Paul then argues that system configuration should take the same
path, as with a highly virtualised infrastructure, you are now
telling the infrastructure what to create and where. Instead of
going MiniMRCluster mrCluster=new MiniMRCluster(), as
you do in Hadoop to create an in-process cluster for testing, you
can go
Cluster cluster=new Cluster();
cluster.add(new NameNode);
cluster.add(new DataNode);
cluster.add(new DataNode);
cluster.add(new DataNode);
cluster.start();
And then you are off with four virtualised hosts forming a small
distributed filesystem.
The next issue becomes: what is the language to use. Paul (and
we) are clearly in the declarative world; Sun's Project Caroline
more procedural. One is good for monitoring, the other easier for
classic-imperative-programmers to pick up. Where Paul does go it a
bit further is that he argues that everything deployed in the
infrastructure is in fact an agent, and that instead of
describing its state, you have to consider describing/modelling its
behaviour. That's a fairly interesting way to look at things.

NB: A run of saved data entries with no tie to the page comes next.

compound  theory  remark  electron barrier [eV]
TiAl2/AlN (10-10)  ML-r2SCAN with HSE06 band edges  this method failed a lab check  2.48
MoNi3/Si (110)  ML-r2SCAN with HSE06 band edges  this method failed a lab check  0.54
ZrOs/ZnS (001)  ML-r2SCAN with HSE06 band edges  this method failed a lab check  0.88
VCoSi/Ga2AsSb (001)  ML-r2SCAN with HSE06 band edges  this method failed a lab check  0.17
HfRu/CdZnTe2 (110)  ML-r2SCAN with HSE06 band edges  this method failed a lab check  0.42
Y5Si3/GaN (10-10)  ML-r2SCAN with HSE06 band edges  this method failed a lab check  0.85
Mo2N/AlGaSb2 (110)  ML-r2SCAN with HSE06 band edges  this method failed a lab check  0.38
CoIn3/InAs (110)  ML-r2SCAN with HSE06 band edges  this method failed a lab check  -0.31
WIr3 on F-terminated diamond(110)  ML-r2SCAN with HSE06 band edges  this method failed a lab check  1.17
LaIr2/Ga2AsSb (110)  ML-r2SCAN with HSE06 band edges  this method failed a lab check  0.09
Au2Bi/AlGaN2 (0001)  ML-r2SCAN with HSE06 band edges  this method failed a lab check  1.57
Hf2Si/InAlAs2 (001)  ML-r2SCAN with HSE06 band edges  this method failed a lab check  0.53
Ag3Sn/c-BN (110)  ML-r2SCAN with HSE06 band edges  this method failed a lab check  2.05
V2C/O-terminated diamond (100)  ML-r2SCAN with HSE06 band edges  this method failed a lab check  3.28
ZrZn/3C-SiC (100)  ML-r2SCAN with HSE06 band edges  this method failed a lab check  0.34
ReB2 on InAlAs2(001)  ML-r2SCAN with HSE06 band edges  this method failed a lab check  0.53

Learned estimates of DFT results.

Cadmium-site gallium in Cd1 Se1 (F-43m) was studied in ML-HSE (remark: further charges may be stable), where its charge-state transition level (+/0) referenced to the VBM equals 1.51 eV.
Estimates, from a fitted model

# ML-estimated volume modulus [GPa]; ML-estimated volume per atom [Å^3]; ML-estimated formation enthalpy [eV atom⁻¹]
MnGaPt2 181, 14.7, -0.61
SnLiO3 116, 10.8, -1.97
P6_3/m In0.539Nb3Te3.9S0.1 73, 25, -0.54
B4Pt5 222, 11.7, -0.18
Eu1.94Fe0.06Mg3H10 42.1, 11.3, -0.46
Ho2Te2O7 88, 14.7, -2.47
YbCoNi 108, 15.3, -0.27
LuSi12 93, 18.7, -0.07
Ca1.1Mg0.987In0.01Mn0.002C2O5.901 96, 10.7, -2.42
cesium ditungstate (Cs2W2O7) (C2/m) 37.7, 17.9, -2.32
Ga3Pd27C14 170, 12.6, 0.04
K9YSi2F20 32.5, 16.3, -3.45
Pbcn Ti0.47Zr0.53O2 160, 11.2, -3.52
KCaMg2F7 69, 13.1, -3.83
Cs2Mg3In8Te12S4 21.1, 34, -0.75
CeFe4Pt12 219, 15.4, -0.39
GdCI 36.7, 25, -1.00
Dy2InPd2 86, 22, -0.89
CsO10H13Ge 21.8, 10.2, -1.27
Ag13ReO6 95, 15.3, -0.27
Ca6Fe6Au11 89, 19.2, -0.38
La3P2 72, 28, -1.44
Ba2NCl 43.2, 27, -1.63
VGeCu2 143, 13.0, -0.12
Sc4NbInO10 170, 11.7, -3.36
CsZrON 68, 19.8, -2.09
Ni0.03As2Pd2.97S8 18.6, 22, -0.27
Ce2RhSb8 69, 27, -0.67
MnAuP 101, 16.4, -0.27
Cs2V3Si3 38.3, 25, -0.23
BiRu 112, 21, 0.17
CaSi0.01B5.99 166, 10.2, -0.44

crystal & case & method & remark & donor level (0/+1) above Ev [eV] \\
\hline
chalcopyrite AgGaTe2 & Ag self-interstitial (Ag_i) & ML-r²SCAN+rVV10 with HSE06 band edges & further charges may be stable & 1.23 \\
{"compound": "YAg4As2Pd2", "space_group": "Immm", "method": "ML-r2SCAN", "imaginary part of the interband dielectric function at 1 eV": 21}
{"compound": "Ta4MnRu3", "space_group": "Pmmm", "method": "ML-r2SCAN", "imaginary part of the interband dielectric function at 1 eV": 28}
{"compound": "Sr4MnTa3N8", "space_group": "R-3m", "method": "ML-r2SCAN", "imaginary part of the interband dielectric function at 1 eV": 5.4}
{"compound": "La4RhAl12", "space_group": "Im-3m", "method": "ML-r2SCAN", "imaginary part of the interband dielectric function at 1 eV": 38}
{"compound": "Mg3In4", "space_group": "P6/mmm", "method": "ML-r2SCAN", "imaginary part of the interband dielectric function at 1 eV": 59}
{"compound": "RbEu3Tl2Se6", "space_group": "R-3m", "method": "ML-r2SCAN+rVV10", "imaginary part of the interband dielectric function at 1 eV": 4.4}
{"compound": "Ta7Ti14Te3Mo14W2", "space_group": "P4/nbm", "method": "ML-r2SCAN+rVV10", "imaginary part of the interband dielectric function at 1 eV": 42}
{"compound": "SrAu4As2", "space_group": "I-4", "method": "ML-r2SCAN", "imaginary part of the interband dielectric function at 1 eV": 19}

Estimates, from a fitted model

# ML-estimated out-of-plane lattice constant [ångströms]; ML-estimated thermal conductivity κ [W/(m K)]; ML-estimated Young's modulus [GPa]
LuW2C (R-3m): 15.56, 20, 241
MnPPd2.3Pt2.7 (P4/mmm): 6.71, 20, 178
PbSn2Te4 (R-3m): 49.22, 1.4, 42.1
B20Co21Zn2 (I4/mmm): 6.45, 29, 347
TiZr4GaSn3 (P6_3/mcm): 5.29, 6.9, 179
EuZr3F15 (R3m): 10.56, 2.0, 74
Mn0.38Pb0.4042Al0.0258Bi2.19Te4 (R-3m): 44.40, 1.0, 48.1
Tb2Te2S (P-3m1): 10.62, 1.4, 66
Ti0.9Gd0.1 (P63/mmc): 4.725, 10, 111
Zr6IrPt2 (P-62m): 3.897, 8.0, 122
SrFe2N2 (I4/mmm): 10.14, 6.1, 154
TmCo4Fe (P6/mmm): 4.178, 19, 151
KFe1.94Co0.06As2 (I4/mmm): 14.60, 2.7, 57
TmY2ClO4 (P4/mmm): 10.36, 3.9, 117
Sr2CuReO6 (I4/m): 9.56, 1.9, 107
Ba3ErRhO6 (R-3c): 11.75, 1.3, 137
Zr0.1Sn0.9O2 (P4_2/mnm): 4.873, 42, 259
Na2Hf3OF12 (R-3m): 20.76, 1.9, 90
Tl3GeF7 (P4/mbm): 6.13, 0.63, 29.0
CePt0.3Pd0.7In (P-62m): 3.898, 6.4, 85
CaCo1.8Mn0.2As2 (I4/mmm): 11.32, 10, 105
ScCrF6 (R-3): 15.07, 3.9, 72
GdTi6Sn6 (P6/mmm): 8.27, 7.5, 152
GaCuGe (P-62m): 5.43, 39, 95
Lu6TaO12 (R-3): 10.01, 2.3, 210
GdY4Ga (P6/mmm): 6.91, 4.0, 69
CeReB3 (P6_3/mmc): 6.65, 13, 321
TbSrPTe (P4/nmm): 21.37, 1.9, 83
Co1.032Nb3S5.85P0.15 (P6_322): 12.22, 3.2, 147
Au8Mn3Ta7 (P6/mmm): 7.00, 15, 211
GdSi2Ir3 (P6/mmm): 4.136, 19, 271
K3AgP2O6F2 (P-3m1): 8.71, 0.9, 37.8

Having dabbled in Agent stuff two decades ago (!), what I remember
from those days is that agents have beliefs that have to be viewed
relative to that agent and the time they held them. There are no
facts, only beliefs. That is probably a more accurate view of the
world, (my laptop thinks it needs a proxy, that belief was valid at
work, but not now it is at home), but it also complicates a lot.
Question is, is it a necessary step?